Noise cancelation records the sound and gives back the opposite spike. Top spikes get cancelled with bottom spikes of same strength and other way round.
This is why you can feel some sort of pressure in your ears, when you have noise cancellation in your ears without actual music, when the outside is loud.

Anonymous 0 Comments

It’s wizardry dark magic that technology can “predict” outside noises and create the opposite sound in real time. There’s no other way to explain this!

Anonymous 0 Comments

The idea is somewhat simple, you simply measure (and in more expensive/sophisticated headphones predict) the noise coming into the ear and use that info to send noise into the ear which exactly counteracts the incoming noise you want to block.

There are several insanely difficult parts to this though:

1. How do we calculate what we need to counteract incoming noise fast enough that we actually counteract it in time? In airpods there may be a couple centimeters between the outer speakers measuring incoming noise and the inner speakers. This gives distance/speed of sound ≈ 3*10^(-2)/343 ≈ 1/10000 seconds, so 100 microseconds. That’s not a lot of time to calculate things.

2. The noise being measured at the outer speakers is distorted due to the shape of your ear. This needs to be taken into account or otherwise the inner speakers would not be cancelling out the correct sound.

3. Predicting what noise will be coming and using the prediction instead of actually measuring the noise. This works pretty well for a lot of signal processing purposes (separating noise from music, recreating ECG’s when only part of the data is available, or anything else where the input can be considered a signal) but real life noise is not always predictable.

Anonymous 0 Comments

A speaker works by shoving air forward…active noise cancellation works by sucking in the diaphragm at the same moment the ‘force’ of outward air to ‘suck in’ the energy. Microphones and knowing the speed that sound travels is what allows the noise cancellation circuitry to know exactly when to provide that ‘hollow’ space to cancel the noise.

No noise cancelling headphone cancels deeper frequencies as well as higher ones…the bigger the diaphragm the lower the frequency you can ‘catch’. Most noise cancelling starts with passive noise cancelling – which is a fancy word for ‘plugging your ears’ – ala foam/vinyl/leather to block the sound from getting in. In smaller air buds you’re automatically getting passive noise cancelling just by shoving them in your ears. Also your ears can only ‘hear’ the most powerful push…your eardrum is a diaphragm too. But it can only ‘hear’ the loudest thing at any given time. Many active headphones just produce a white noise ‘hiss’ which is amazingly effective at just drowning out the randomness of noise…and your brain just loves it as it only takes a few minutes for your brain to stop hearing that hiss/hizz noise.

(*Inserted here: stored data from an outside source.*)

Relaxed structures: PdSn

Films of PdSn with (100) faces were cut to different thicknesses. Each has the bulk's composition, and bare surfaces. The in-plane lattice was held at the bulk's, and all atoms relaxed.

The (100) surface of PdSn (Pnma), 6.1 Å film, relaxed in r2SCAN (VASP):
8
Lattice="3.9168 0 0 0 6.4767 0 0 0 18.337" pbc="T T F"
Sn 2.938 4.53 6.471
Pd 2.938 0.706 7.761
Pd 0.979 5.257 8.069
Sn 0.979 2.461 8.258
Sn 2.938 5.699 10.079
Pd 2.938 2.018 10.268
Pd 0.979 3.945 10.576
Sn 0.979 1.291 11.866

The (100) surface of PdSn (Pnma), 6.1 Å film, relaxed in PBEsol (VASP):
8
Lattice="3.9323 0 0 0 6.2994 0 0 0 18.337" pbc="T T F"
Sn 2.949 4.329 6.548
Pd 2.949 0.718 7.725
Pd 0.983 5.165 8.09
Sn 0.983 2.387 8.298
Sn 2.949 5.537 10.039
Pd 2.949 2.015 10.247
Pd 0.983 3.868 10.612
Sn 0.983 1.179 11.789

The (100) surface of PdSn (Pnma), 9.1 Å film, relaxed in r2SCAN (VASP):
12
Lattice="3.9168 0 0 0 6.4767 0 0 0 21.3805" pbc="T T F"
Sn 2.938 3.897 6.53
Pd 2.938 1.25 7.631
Pd 0.979 5.336 7.74
Sn 0.979 2.66 8.679
Sn 2.938 5.893 9.564
Pd 2.938 2.086 10.616
Pd 0.979 4.391 10.765
Sn 0.979 0.584 11.816
Sn 2.938 3.817 12.702
Pd 2.938 1.141 13.64
Pd 0.979 5.227 13.75
Sn 0.979 2.58 14.851

The (100) surface of PdSn (Pnma), 9.1 Å film, relaxed in PBEsol (VASP):
12
Lattice="3.9323 0 0 0 6.2994 0 0 0 21.3805" pbc="T T F"
Sn 2.949 3.862 6.589
Pd 2.949 1.182 7.628
Pd 0.983 5.268 7.785
Sn 0.983 2.562 8.678
Sn 2.949 5.694 9.599
Pd 2.949 2.051 10.589
Pd 0.983 4.249 10.792
Sn 0.983 0.606 11.782
Sn 2.949 3.737 12.702
Pd 2.949 1.032 13.596
Pd 0.983 5.117 13.753
Sn 0.983 2.437 14.791

The (100) surface of PdSn (Pnma), 12.2 Å film, relaxed in r2SCAN (VASP):
16
Lattice="3.9168 0 0 0 6.4767 0 0 0 24.4241" pbc="T T F"
Sn 2.938 3.938 6.478
Pd 2.938 1.256 7.664
Pd 0.979 5.388 7.658
Sn 0.979 2.681 8.682
Sn 2.938 5.802 9.491
Pd 2.938 1.977 10.61
Pd 0.979 4.365 10.803
Sn 0.979 0.501 11.787
Sn 2.938 3.74 12.637
Pd 2.938 1.127 13.621
Pd 0.979 5.215 13.814
Sn 0.979 2.563 14.933
Sn 2.938 5.92 15.742
Pd 2.938 2.149 16.766
Pd 0.979 4.494 16.76
Sn 0.979 0.699 17.947

The (100) surface of PdSn (Pnma), 12.2 Å film, relaxed in PBEsol (VASP):
16
Lattice="3.9323 0 0 0 6.2994 0 0 0 24.4241" pbc="T T F"
Sn 2.949 3.893 6.542
Pd 2.949 1.169 7.669
Pd 0.983 5.295 7.728
Sn 0.983 2.57 8.674
Sn 2.949 5.599 9.546
Pd 2.949 1.946 10.591
Pd 0.983 4.206 10.827
Sn 0.983 0.52 11.773
Sn 2.949 3.67 12.651
Pd 2.949 1.056 13.597
Pd 0.983 5.096 13.833
Sn 0.983 2.449 14.878
Sn 2.949 5.72 15.75
Pd 2.949 2.145 16.696
Pd 0.983 4.319 16.755
Sn 0.983 0.743 17.882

Edit: Consider stereo systems…the bigger the speaker the deeper the bass. No one has ‘tweeters’ thumping the bass. And in ear phones have tricks to increase the bass – but the bigger the driver the better the bass sound you can get.

Anonymous 0 Comments

In two words: destructive interference.

If you and a friend hold a rope taut, and your friend raises and lowers their hand once very quickly, a wave will travel on ‘top’ of the rope to you. If you move your hand down and up quickly, a wave will travel along the ‘bottom’ of the rope toward your friend. If you and your friend did this at the same time, when the two waves meet in the middle, the rope will be completely flat for an instant.